Walker Library display remembers White supremacist rally, counter-protest

A long view of the Oct. 28, 2017, counter-demonstration exhibit created by Murfreesboro Loves and the Albert Gore Research Center on the first floor of the James E. Walker Library. (photo by Albert Gore Research Center)

MURFREESBORO, Tenn. — As the anniversary of the 2017 White supremacist rally in Middle Tennessee approaches, the James E. Walker Library displays items from the counter-demonstrtion it inspired.

Signs, informational posters and other paraphernalia are exhibited on the library’s first floor in cooperation with the nonprofit group Murfreesboro Loves and MTSU’s Albert Gore Research Center. The exhibit will remain in place through Monday, Sept. 24.

The posters explain what happened on Oct. 28, 2017, as White supremacists demonstrated in Shelbyville, Tennessee, about 30 miles southeast of Murfreesboro.
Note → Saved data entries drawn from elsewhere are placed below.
compound  space group  case  theory  remark  (0/−) charge transition level above the VBM [eV]
CuCl  #141  substitutional oxygen on the chlorine site  ML-r2SCAN+rVV10 with HSE06 band edges  further charges may be stable  1.1
TaRbB2O6  #31  substitutional vanadium on the tantalum site  ML-r2SCAN with HSE06 band edges  further charges may be stable  3.1
antifluorite Mg2C  -  substitutional lithium on the magnesium site  ML-DD-RSH-CAM  further charges may be stable  0.1
NbON  P21/c  W on Nb's site  ML-r2SCAN with HSE06 band edges  further charges may be stable  2.7
GaAlAs2  #115  arsenic antisite on the aluminum site  ML-DD-RSH-CAM  further charges may be stable  2.0
Tb3ScS6  Ia-3  N on S's site  ML-r2SCAN+rVV10 with HSE06 band edges  further charges may be stable; 4f levels left out  0.5
Cs2SrP4O12  I-4  Cs vacancy  ML-HSE06 hybrid DFT  further charges may be stable  1.0
ScSbSe3  #160  antimony antisite on the selenium site  ML-r2SCAN+rVV10 with HSE06 band edges  further charges may be stable  0.0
* BaY2O4 [P21/c], I on O's site, in the growth that favours it most: ML-r2SCAN with HSE06 band edges (remark: further charges may be stable) formation energy with the Fermi level at midgap 1.8 eV
* SrIn<sub>2</sub>Se<sub>4</sub> (strontium indium selenide) [Fddd], Mg substituting for In (MgIn), at the chemical potential limit most favorable to the defect: ML-r2SCAN+rVV10 with HSE06 band edges (remark: further charges may be stable) formation energy with the Fermi level at midgap 0.3 eV
* NaZnP (sodium zinc phosphide) [P4/nmm], vacancy on the Zn sublattice (VZn), at the chemical potential limit most favorable to the defect: ML-r2SCAN with HSE06 band edges (remark: further charges may be stable) formation energy with the Fermi level at midgap 0.3 eV
* CdZn3Se4 [P-43m], interstitial O: an ML model of the study of a defect (r2SCAN, against HSE06's band edges) (remark: further charges may be stable) mid-gap defect formation energy in the most favourable chemical-potential limit 1.8 eV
Estimates from a network trained on simulations (not simulated directly):

When MgB<sub>2</sub>Mo<sub>4</sub>O<sub>16</sub> (C2/c) is calculated with ML-r²SCAN, the electron effective mass is 6.8 m0.
When C<sub>9</sub>H<sub>9</sub>BrCuN<sub>5</sub> (P-1) is calculated with ML-r²SCAN+rVV10, the electron effective mass is 6.1 m0.
When H<sub>12</sub>C<sub>7</sub>N<sub>7</sub>O<sub>3</sub> (Cc) is calculated with ML-r²SCAN+rVV10, the electron effective mass is 11.3 m0.
We ran ML-r²SCAN on V5Cr5Te8As5Se12 (P1) and found that its electron effective mass is 3.0 m0.
When CsKMgF<sub>4</sub> (I4mm) is calculated with ML-r²SCAN, the electron effective mass is 0.52 m0.
When GaAsO<sub>3</sub> (Cmcm) is calculated with ML-r²SCAN+U, the electron effective mass is 0.50 m0.
We ran ML-r²SCAN on CaAg<sub>2</sub>GeSeS<sub>3</sub> (P-6) and found that its electron effective mass is 0.255 m0.
When RbHgAlF<sub>6</sub> (P312) is calculated with ML-r²SCAN, the electron effective mass is 0.88 m0.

Zn<sub>4</sub>Cu<sub>3</sub>Pd<sub>2</sub> (space group C2/m), (22-1) surface plane | ML-r2SCAN | E<sub>vac</sub> − E<sub>F</sub> 4.72 eV
hexagonal TaB<sub>2</sub> (10-12)/cubic CaF<sub>2</sub> (111) | ML-r2SCAN+rVV10 with HSE06 band edges (remark: this method failed a lab check) | E<sub>c</sub> − E<sub>F</sub> at the interface 2.62 eV
BaNbF7 (space group No. 11) | ML-HSE06 | high-frequency dielectric constant ε<sub>∞</sub> 2.41
Ca3Nd12ScCO22 (space group P-1), (103) surface | ML-r2SCAN | surface energy per unit area 0.95 J/m2
Ba8W7N24O (space group P1) | ML-r2SCAN | electronic dielectric permittivity ε<sub>el</sub> (r2SCAN meta-GGA) 6.28
BaGeAs<sub>2</sub> (space group I-42d), (110) surface plane | an ML model of the study of adsorption in HSE06+D4 (starting from r2SCAN's structures) | S adsorption energy (HSE06+D4) -0.99 eV
Sr3Ni4Zn4 (space group I-43m) | ML-r2SCAN | bulk modulus B 70 GPa
Zn0.5625Mg0.4375S0.8125Se0.1875/AlP on GaAs0.625P0.375(110) | ML-HSE06 + spin-orbit coupling (remark: this method failed a lab check) | barrier height for holes going from the first layer to the second layer -0.98 eV
Sr2CeTaO6 (space group P21/c) | ML-r2SCAN+U | shear modulus 58 GPa
AlAs/Cd0.1875Mg0.8125S0.4375Se0.5625 on InP(110) | ML-HSE06 + spin-orbit coupling (remark: this method failed a lab check) | barrier height for holes going from the first layer to the second layer 1.59 eV
Si0.125Ge0.875/In0.5Al0.5As on GaAs(001) | ML-HSE06 + spin-orbit coupling (remark: this method failed a lab check) | barrier height for holes going from the first layer to the second layer 0.61 eV
NH<sub>4</sub>VBr<sub>3</sub> (space group P6<sub>3</sub>) | ML-r2SCAN | effective mass of a hole (m*<sub>h</sub>) 12.1 m_0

Another rally was anticipated in Murfreesboro, but it did not materialize because supremacists changed their plans at the last minute.

A close-up view of a glass case housing photos, buttons and other paraphernalia from the Oct. 28, 2017, counter-demonstration exhibit created by Murfreesboro Loves and the Albert Gore Research Center on the first floor of the James E. Walker Library. (photo by Albert Gore Research Center)

Counter-protesters were on hand in both locations with signs that said ‘Veterans against Racism,’ ‘Immigrants are welcome—bigots are not’ and ‘In a world full of mishegas (Yiddish for ‘craziness’), be a mensch (Yiddish for ‘human being’).’

Photos and copies of the counter-demonstration agenda are part of the exhibit. Also, promotional materials for the Nov. 6, 2017, ‘Hands across MTSU’ event, an act of devotion to the True Blue Pledge, are on display.

The Murfreesboro Loves initiative was created to provide a counterargument to the rhetoric of white supremacists and neo-Nazis. A white supremacist and neo-Nazi rally Aug. 11 and 12 in Charlottesville, Virginia, received national attention when a demonstrator drove his car into a crowd of counter-protesters. Thirty-two-year-old Heather Heyer was killed and 19 others were injured in that incident. The Oct. 28 events in Middle Tennessee were peaceful and included a heavy presence of law enforcement.